▶ _WHAT YOU WILL DO_: Could you copy exactly the line that contains "Calculations on K2BaSnI6" and every line after it to the end of the records, and nothing more?

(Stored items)

Computed values

[r²SCAN] CsSrCO3F [P-6m2], -0.75% biaxial strain in the (11-20) plane (remark: without LO-TO splitting): highest zone-center phonon frequency = 1453 cm-1
[HSE12] In2Al2PAs3 [P-4m2], +2% biaxial strain in the (110) plane, other dimensions held: calculated smallest direct gap = 1.633 eV, energy relative to the unstrained cell = 9.519 meV/atom, mean in-plane stress, positive in tension = 2.955 GPa
[HISS+SOC] LaThN2I [P21/m]: calculated smallest direct gap = 3.697 eV, hole mass (harmonic mean over directions) = 1.462 m_e, shear modulus (Hill average) = 20.42 GPa, Young's modulus (Hill average) = 53.89 GPa, Poisson's ratio (Hill average) = 0.320, longitudinal speed of sound in a polycrystal = 3.380 km/s
[PBEsol on HSE06 bands with spin–orbit coupling] InGaZnO4 [R3m], -3% biaxial strain in the (11-20) plane: electron mobility at 300 K (mean over directions) = 314.3 cm²/(V s), electron mobility at 300 K (in the strained plane, on average) = 298.2 cm²/(V s), electron mobility at 300 K (normal to the strained plane) = 346.5 cm²/(V s); vs measured: InGaZnO4 (amorphous): electron mobility = 19 cm²/(V s) (Hall mobility, high-quality film, annealed at 400 C)
[HSE06] ZnCd3SSe2Te [Cm], +2% uniaxial strain along [010]: lattice constant a = 14.24 Å, lattice constant b = 4.355 Å, lattice constant c = 7.390 Å, density = 5.320 g/cm³, mean distance to the nearest neighbour = 2.558 Å, shortest distance from Te to its first shell of neighbours = 2.663 Å
[MACE-MPA-0 (machine-learned potential)] ScGaAu2O6 [P2/m]: bulk modulus = 117 GPa
[r²SCAN] Ca2OBrI [C2/m]: formation energy = -2.6 eV/atom
[PBEsol] TiHfZr2 [P4/mmm] (remark: without LO-TO splitting): highest zone-center phonon frequency = 194 cm-1
[PET-MAD-S 1.6 (machine-learned potential)] Sc5Ru [C2/m]: volume = 22 Å³/atom
[PBEsol] Hg2SSe [P63mc]: formation energy = -0.2 eV/atom
[PBEsol] SiP [I4mm], on the lattice of GeP: density of states within about 0.2 eV of the Fermi level = 0.207 states/eV per atom, mean Fermi velocity = 14.23 10⁵ m/s, Drude plasma energy (mean over directions) = 7.836 eV, Drude plasma energy (in the basal plane) = 9.332 eV, Drude plasma energy (along c) = 3.169 eV, resistivity times mean free path, ρλ (mean over directions) = 11.27 10⁻¹⁶ Ω m²
[r²SCAN] Ir5Al3 [Cmmm]: density of states within about 0.2 eV of the Fermi level = 0.648 states/eV per atom
[r2SCAN+D3(BJ)] Au2BrI [P-421m], +1% uniaxial strain along [110]: mean transverse strain = -0.339 %
[r²SCAN] YPdLi4 [F-43m]: density of states within about 0.2 eV of the Fermi level = 0.827 states/eV per atom, Drude plasma energy (mean over directions) = 3.991 eV, resistivity times mean free path, ρλ (mean over directions) = 11.91 10⁻¹⁶ Ω m²
[MACE-MPA-0 (machine-learned potential)] LaGd2In [P4/mmm] (remark: not the ground state): lowest optical phonon at the zone centre (negative if imaginary) = 64.11 cm⁻¹
[r²SCAN] ZrPtIn [P63/mmc]: resistivity times mean free path, ρλ (along c) = 9.600 10⁻¹⁶ Ω m²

Calculated properties

Within DFT (PBEsol), a slab cut parallel to the (010) plane of manganese chromium tantalum oxide (MnCr2TaO8) (about 10 Å thick (on the ordered crystal's own axes), with Se for the outermost O) is found to have a magnetic moment of 0.66 μ_B/atom.

nickel antimonide (Ni8Sb) in #139 was studied in r2SCAN meta-GGA, where its magnetic moment equals 0.40 μ_B/atom.

The (1 0 1) surface of hafnium manganese antimonide (Hf5MnSb2) in #140 (7.3 Å film) was studied in r2SCAN meta-GGA (remark: doubtful), where its magnetic moment equals 0.04 μ_B/atom.

The (1 1 0) surface of FeZn2 intermetallic in #139 (5.5 Å film) was studied in DFT-LDA, where its magnetic moment equals 0.81 μ_B/atom.

The (0001) surface of Co in P6/mmm (4.0 Å film) was studied in PBEsol+SOC, where its magnetic moment equals 1.75 μ_B/atom.

The (0001) surface of lanthanum cobalt antimonide (La3Co3Sb) in #176 (6.4 Å film) was studied in HSE06 hybrid DFT, where its magnetic moment equals 0.05 μ_B/atom.

Within DFT (PBEsol), Fe2Co2Ni intermetallic in #107 is found to have a magnetic moment of 1.72 μ_B/atom.

Co2AgCu intermetallic in #160 was studied in HSE06 hybrid DFT, where its magnetic moment equals 0.98 μ_B/atom.

neodymium rhodium silicide (NdRhSi3) in #107 was studied in DFT (PBEsol), where its magnetic moment equals 0.66 μ_B/atom.

Within DFT (PBEsol), the (0 1 0) surface of cobalt gallium germanide (Co6Ga5Ge) in #65 (6.0 Å film) (remark: doubtful) is found to have a magnetic moment of 0.00 μ_B/atom.

Within r2SCAN meta-GGA, NpH2 in Fm-3m (remark: not the ground state; doubtful: the cells may be in different spin or electronic states, so their differences needn't come from the stated change) is found to have a magnetic moment of 1.26 μ_B/atom.

manganese titanium sulfide (MnTi2S4) in #12 was studied in vdW-DF-cx, where its magnetic moment equals 0.48 μ_B/atom.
Computed values

W(C$_2$H$_5$)F$_4$(a) → WF$_4$(a) + C$_2$H$_5$(a) on the tungsten (110) surface by optB88-vdW//rev-vdW-DF2 (remark: the same calculation in rev-vdW-DF2 missed its lab check) => forward barrier E$_a$,fwd, referenced to the adsorbed reactant 0.29 eV
t-zirconium oxide, Cu$_{i}$, using elemental reference phases for the atomic chemical potentials by HSE06 (remark: a lower state may be missing; not checked against measurements) => defect formation energy at mid-gap 2.65 eV, lowest-formation-energy charge state at midgap 1 e, formation energy at the VBM for charge state +3 -3.77 eV, formation energy at the VBM for charge state +2 -2.61 eV, formation energy at the VBM for charge state +1 -0.22 eV, formation energy at the VBM for charge state -1 10.07 eV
DFT results

Crystal; Symmetry; Case; Functional; Remark; Result; expt.
In4Pt; P4/nbm, #125; -; v2-sregTM; doubtful; D(E) averaged from about 0.2 eV below to about 0.2 eV above EF 0.387 states/eV per atom; -
Ga6PdRu5(001) surface; Immm, #71; 19.1 Å thin film; vdW-DF3-opt1; doubtful: it includes the strain energy of another functional's geometry; γ_surf 2.0 J m⁻²; -
Ti3Se2; I4/mmm; sheet, 1 layer; LDA; -; D(E) averaged from about 0.2 eV below to about 0.2 eV above EF 0.476 states/eV per atom; -
Cr2Sr3O8; C2, #5; -; HSE06; -; magnetic moment 0.2 μB per atom; Cr2Sr3O8 (monoclinic, orbitally ordered, C2/c): saturation moment per atom 0.1515 μB (single crystal, in a saturating field, 1.5 K, pulsed high-field magnetisation)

{"compound": "Ca2YO3", "space_group": "P-3m1", "method": "r²SCAN", "DOS within ~0.2 eV of EF [states/eV per atom]": 0.172, "VRH shear modulus G [GPa]": 88.50, "VRH-averaged elastic modulus E [GPa]": 216.7, "elastic stiffness coefficient c11 [GPa]": 245.1, "elastic stiffness coefficient c12 [GPa]": 68.48, "elastic stiffness coefficient c13 [GPa]": 78.47}
{"compound": "MgSiO3", "space_group": "P21/c", "system": "+2% biaxial strain in the (100) plane", "method": "HSE06", "remark": "doubtful: the cell isn't fully relaxed", "electron band mass [m₀]": 0.44}
{"compound": "BaPdGa", "space_group": "P2_1/c", "method": "SevenNet-0 (machine-learned potential)", "VRH shear modulus G [GPa]": 10.19, "VRH-averaged elastic modulus E [GPa]": 27.14, "Poisson's ratio (Hill)": 0.332, "polycrystalline longitudinal sound velocity [km/s]": 2.549, "aggregate shear-wave velocity VS [km/s]": 1.278, "Debye temperature from elastic wave velocities [K]": 140.8}
{"compound": "bixbyite dinickel trioxide", "method": "PBEsol+SOC", "total magnetic moment per atom [μB per atom]": 0.00}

DFT results

PtSn2Ta2S10 (P-3m1) by LDA (remark: doubtful: it includes the strain energy of another functional's geometry) → formation energy -0.75 eV per atom
Cd3Se2Te (P31m, #157) by revM06 → computed band gap 2.72 eV
Ti3TaCd2C2 (titanium tantalum cadmium carbide) (P3m1, #156) by PBEsol → density of states within about 0.2 eV of the Fermi level 0.622 states/eV per atom, shear modulus (Hill average) 74.91 GPa, Young's modulus (Hill average) 190.1 GPa, elastic constant C11 270.9 GPa, elastic constant C12 65.28 GPa, elastic constant C13 84.35 GPa
CaLa2IrO6 (R-3) by GAM → formation energy -2.18 eV per atom
MnCoGe (manganese cobalt germanide) (I4mm, #107) by r²SCAN (remark: doubtful: it relaxed to a cell whose proportions differ from the given one's by over 8%) → net magnetic moment 1.80 μB per atom [lab value: MnCoGe (Pnma): saturation moment per atom 1.387 μB (polycrystal, 5 K, SQUID magnetometry)]
Be3CdHg3S7 (beryllium cadmium mercury sulfide) (R3m, #160) by HSE06 (remark: doubtful: it includes the strain energy of another functional's geometry) → formation energy -0.54 eV per atom
InGa6As7 (R3m) by HSE06 → computed smallest direct gap 0.888 eV
TiSi4C5 (R3m, #160), +2% uniaxial strain along [1-100] by r²SCAN → mean electron effective mass 0.50 electron masses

DFT results

Calculations on KCd2GaSe4 (space group I-4) with r2SCAN meta-GGA (remark: doubtful) yield a static dielectric constant of 9.5.
With GGA-PBEsol, we obtain for Sc2O (space group P63mc) a lowest optical phonon at the zone centre (negative if imaginary) of 38.66 cm⁻¹.
With GGA-PBEsol, we obtain for HfVAl2 (space group P4/mmm) a volume of 16.1 Å³/atom.
When BP (F-43m) is measured, the smallest direct gap is 4.25 eV (film, photo- and electroreflectance). With DFT-LDA, we obtain for wurtzite BP (space group P63mc) (uniaxial strain ε = -0.8% along [0001]) a theoretical smallest direct gap of 2.684 eV.
Calculations on PbZn3Se2STe (space group Cm) with TPSSh yield a theoretical smallest direct gap of 2.305 eV.
Calculations on TiWGe (space group I4mm) with HSE06 hybrid DFT yield a volume of 15.3 Å³/atom.
With SevenNet-0 (machine-learned potential), we obtain for SrPbSn2O6 (space group R3) (+0.8% uniaxial strain along [0001]) an energy relative to the unstrained cell of 0.196 meV/atom and a uniaxial stress, positive in tension of 0.501 GPa.
Calculations on ordered Cs0.5Rb0.5Au (space group P4/mmm) with r2SCAN+D3(BJ) yield a volume of 35.2 Å³/atom.
With WC, we obtain for BaTeF6 (space group Fm-3m) a hole mass (harmonic mean over directions) of 0.911 m_e.
With DFT-LDA, we obtain for InGaP2O8 (space group C2) (remark: doubtful) a hole mass (harmonic mean over directions) of 3.472 m_e.
Calculations on Sr2AuSb (space group P4/mmm) with PET-OMat-S (machine-learned potential) yield a lowest optical phonon at the zone centre (negative if imaginary) of 12.59 cm⁻¹.
With PET-OMAD-S (machine-learned potential), we obtain for Ta2VB4 (space group Immm) (remark: without LO-TO splitting) a highest zone-center phonon of 926 cm-1.
Calculations on CsNaZrF6 (space group P312) with PET-MAD-S 1.6 (machine-learned potential) yield a volume of 20.7 Å³/atom.
Calculations on K2BaSnI6 (space group R3) (uniaxial strain ε = -1.6% along [11-20]) with GGA-PBEsol yield a volume of 47.0 Å³/atom.
Calculations on CuAuCdGeTe4 (space group I-4) with r2SCAN meta-GGA (remark: without LO-TO splitting) yield a highest zone-center phonon of 214 cm-1.
With r2SCAN meta-GGA, we obtain for AgMgAlTe3 (space group Cm) a mean distance from the Mg site to its 4 nearest neighbours of 2.789 Å.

▶ _EXERCISE RESPONSE_:
Calculations on K2BaSnI6 (space group R3) (uniaxial strain ε = -1.6% along [11-20]) with GGA-PBEsol yield a volume of 47.0 Å³/atom.
Calculations on CuAuCdGeTe4 (space group I-4) with r2SCAN meta-GGA (remark: without LO-TO splitting) yield a highest zone-center phonon of 214 cm-1.
With r2SCAN meta-GGA, we obtain for AgMgAlTe3 (space group Cm) a mean distance from the Mg site to its 4 nearest neighbours of 2.789 Å.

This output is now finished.